14

how come dom with java erases doctype when editing xml ?

got this xml file :

<?xml version="1.0" encoding="UTF-8" standalone="yes"?>
<!DOCTYPE map[ <!ELEMENT map (station*) >
                <!ATTLIST station  id   ID    #REQUIRED> ]>
<favoris>
<station id="5">test1</station>
<station id="6">test1</station>
<station id="8">test1</station>
</favoris> 

my function is very basic :

public static void EditStationName(int id, InputStream is, String path, String name) throws ParserConfigurationException, SAXException, IOException, TransformerFactoryConfigurationError, TransformerException{
    DocumentBuilderFactory factory = DocumentBuilderFactory.newInstance();

    DocumentBuilder builder = factory.newDocumentBuilder();
    Document dom = builder.parse(is);

    Element e = dom. getElementById(String.valueOf(id));
    e.setTextContent(name);
    // Write the DOM document to the file
    Transformer xformer = TransformerFactory.newInstance().newTransformer();
    FileOutputStream fos = new FileOutputStream(path);
    Result result = new StreamResult(fos);  
    Source source = new DOMSource(dom);


        xformer.setOutputProperty(
                OutputKeys.STANDALONE,"yes"     
                );

    xformer.transform(source, result);
}

it's working but the doctype gets erased ! and I just got the whole document but without the doctype part, which is important for me because it allows me to retrieve by id ! how can we keep the doctype ? why does it erase it? I tried many solution with outputkeys for example or omImpl.createDocumentType but none of these worked...

thank you !

user2864740
  • 60,010
  • 15
  • 145
  • 220
KitAndKat
  • 953
  • 3
  • 14
  • 29
  • I surprised you get anything; your XML is invalid. – Daniel Haley Jul 09 '11 at 19:50
  • Two things: 1) Your doctype (map) doesn't match your root element (favoris). 2) The element "station" isn't declared. You should add an element declaration for station and then change "favoris" to "map" (or change the doctype and element declaration). – Daniel Haley Jul 09 '11 at 20:20
  • i'm sorry, could you just write it here ? because I'm a complete stranger to doc type things... :=) – KitAndKat Jul 09 '11 at 21:46
  • maybe something like that ? <!ELEMENT station (#PCDATA)> <!ATTLIST station id ID #REQUIRED> ]> – KitAndKat Jul 09 '11 at 21:56

4 Answers4

11

Your input XML is not valid. That should be:

<?xml version="1.0" encoding="UTF-8" standalone="yes"?>
<!DOCTYPE favoris [
    <!ELEMENT favoris (station)+>
    <!ELEMENT station (#PCDATA)>
    <!ATTLIST station id ID #REQUIRED>
]>
<favoris>
    <station id="i5">test1</station>
    <station id="i6">test1</station>
    <station id="i8">test1</station>
</favoris>

As @DevNull wrote to be fully valid you can't write <station id="5">test1</station> (however for Java it works anyway even with that issue).

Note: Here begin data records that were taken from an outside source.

crystal; space group; system; functional; remark; result
β-Al0.75In0.5Ga0.75O3/β-Al0.75In0.25GaO3 on β-Al0.5In0.25Ga1.25O3(001); -; -; an ML model of a dielectric-dependent hybrid with spin–orbit coupling; this method failed a lab check; valence-band edge of β-Al0.75In0.5Ga0.75O3 above that of β-Al0.75In0.25GaO3 0.12 eV
Ga0.875Al0.125Sb/GaSb heterojunction, (001) orientation, at the in-plane lattice constant of InP; -; -; ML-HSE06 with spin–orbit coupling; this method failed a lab check; conduction-band edge of GaSb above that of Al0.125Ga0.875Sb -0.01 eV
glassy Ta19Si7.8Zr3.3O69.8; -; -; ML-DFT-r2SCAN; a learned potential made the glass; dielectric constant κ (static) 13.2
K2PtCl6(111) (Fm-3m)/SnO2(100) (P42/mnm) junction; -; -; ML-r²SCAN+rVV10 with HSE06 band edges; -; valence-band edge of K2PtCl6 above that of SnO2 1.11 eV
film of KDyS2(10-14) (R-3m) on NbN(100) (Fm-3m); -; -; ML-r²SCAN+rVV10; this method failed a lab check; work of separation 0.90 J/m^2
glassy Ta13.8Bi8.7P7.1Mg2.6O67.8; -; -; ML-r²SCAN with HSE06's shift; "a learned potential made the glass; this method failed a lab check"; estimated E_Tauc 4.44 eV
AgNbO3/BaZrO3 heterojunction, (001) orientation, at the in-plane lattice constant of LaIn0.5Lu0.5O3; -; -; an ML model of a dielectric-dependent hybrid with spin–orbit coupling; this method failed a lab check; conduction-band edge of BaZrO3 above that of AgNbO3 2.14 eV
Ga0.8125Al0.1875As/In0.1875Al0.3125Ga0.5As heterojunction, (001) orientation, at the in-plane lattice constant of GaP; -; -; ML-HSE06 with spin–orbit coupling; this method failed a lab check; conduction-band edge of In0.1875Al0.3125Ga0.5As above that of Al0.1875Ga0.8125As -0.15 eV
trigonal MgCaPtS4; #165; -; ML-DFT-r2SCAN; -; compression modulus 70 GPa
GaSb0.625As0.375/Ga0.0625In0.9375P heterojunction, (001) orientation, at the in-plane lattice constant of In0.125Al0.875As; -; -; ML-HSE06 with spin–orbit coupling; this method failed a lab check; valence-band edge of GaAs0.375Sb0.625 above that of In0.9375Ga0.0625P 1.06 eV
orthorhombic MgAs2S4; #55; (120) face; ML-r²SCAN+rVV10; -; surface formation energy 0.29 J/m^2
monoclinic Ba21CaMg7O29; #10; -; ML-DFT-r2SCAN; -; electronic dielectric constant 3.70
Tl9Co2Si2Ni8; P-1; -; ML-DFT-r2SCAN; -; ρ(300 K) 58 μΩ cm
Sb(0001)–Sn-terminated orthorhombic perovskite-type SrSnO3(010) interface; -; -; ML-r²SCAN+rVV10 with HSE06 band edges; -; n-SBH 1.05 eV
Cu(100)/1L SnO junction; -; -; ML-r²SCAN+rVV10 with HSE06 band edges; this method failed a lab check; n-SBH 1.59 eV
TiN(001) on BaSO4(001) (baryte structure); -; -; ML-r²SCAN+rVV10; this method failed a lab check; work of separation 0.53 J/m^2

DOCTYPE is erased in output XML document:

<?xml version="1.0" encoding="UTF-8" standalone="yes"?>
<favoris>
    <station id="i5">new value</station>
    <station id="i6">test1</station>
    <station id="i8">test1</station>
</favoris>

I didn't find solution to missing DTD yet, but as workaround you can set external DTD:

xformer.setOutputProperty(OutputKeys.DOCTYPE_SYSTEM, "favoris.dtd");

Result (example) document:

<?xml version="1.0" encoding="UTF-8" standalone="yes"?>
<!DOCTYPE favoris SYSTEM "favoris.dtd">
<favoris>
    <station id="i5">new value</station>
    <station id="i6">test1</station>
    <station id="i8">test1</station>
</favoris>

EDIT:

I don't think it's possible to save inline DTD using Transformer class (vide here). If you can't use external DTD reference, then you can DOM Level 3 LSSerializer class instead:

DOMImplementationLS domImplementationLS =
    (DOMImplementationLS) dom.getImplementation().getFeature("LS","3.0");
LSOutput lsOutput = domImplementationLS.createLSOutput();
FileOutputStream outputStream = new FileOutputStream("output.xml");
lsOutput.setByteStream((OutputStream) outputStream);
LSSerializer lsSerializer = domImplementationLS.createLSSerializer();
lsSerializer.write(dom, lsOutput);
outputStream.close();

Output with wanted DTD (I can't see any option to add standalone="yes" using LSSerializer...):

<?xml version="1.0" encoding="UTF-8"?>
<!DOCTYPE favoris [<!ELEMENT favoris (station)+>
<!ELEMENT station (#PCDATA)>
<!ATTLIST station id ID #REQUIRED>
]>
<favoris>
    <station id="i5">new value</station>
    <station id="i6">test1</station>
    <station id="i8">test1</station>
</favoris> 

Another approach is to use Apache Xerces2-J XMLSerializer class:

import org.apache.xml.serialize.OutputFormat;
import org.apache.xml.serialize.XMLSerializer;
...

XMLSerializer serializer = new XMLSerializer();
serializer.setOutputCharStream(new java.io.FileWriter("output.xml"));
OutputFormat format = new OutputFormat();
format.setStandalone(true);
serializer.setOutputFormat(format);
serializer.serialize(dom);

Result:

<?xml version="1.0" encoding="UTF-8" standalone="yes"?>
<!DOCTYPE favoris [<!ELEMENT favoris (station)+>
<!ELEMENT station (#PCDATA)>
<!ATTLIST station id ID #REQUIRED>
]>
<favoris>
    <station id="i5">new value</station>
    <station id="i6">test1</station>
    <station id="i8">test1</station>
</favoris>
Grzegorz Szpetkowski
  • 36,988
  • 6
  • 90
  • 137
8

(This response is in a way only a supplement to @Grzegorz Szpetkowski's answer, why it works)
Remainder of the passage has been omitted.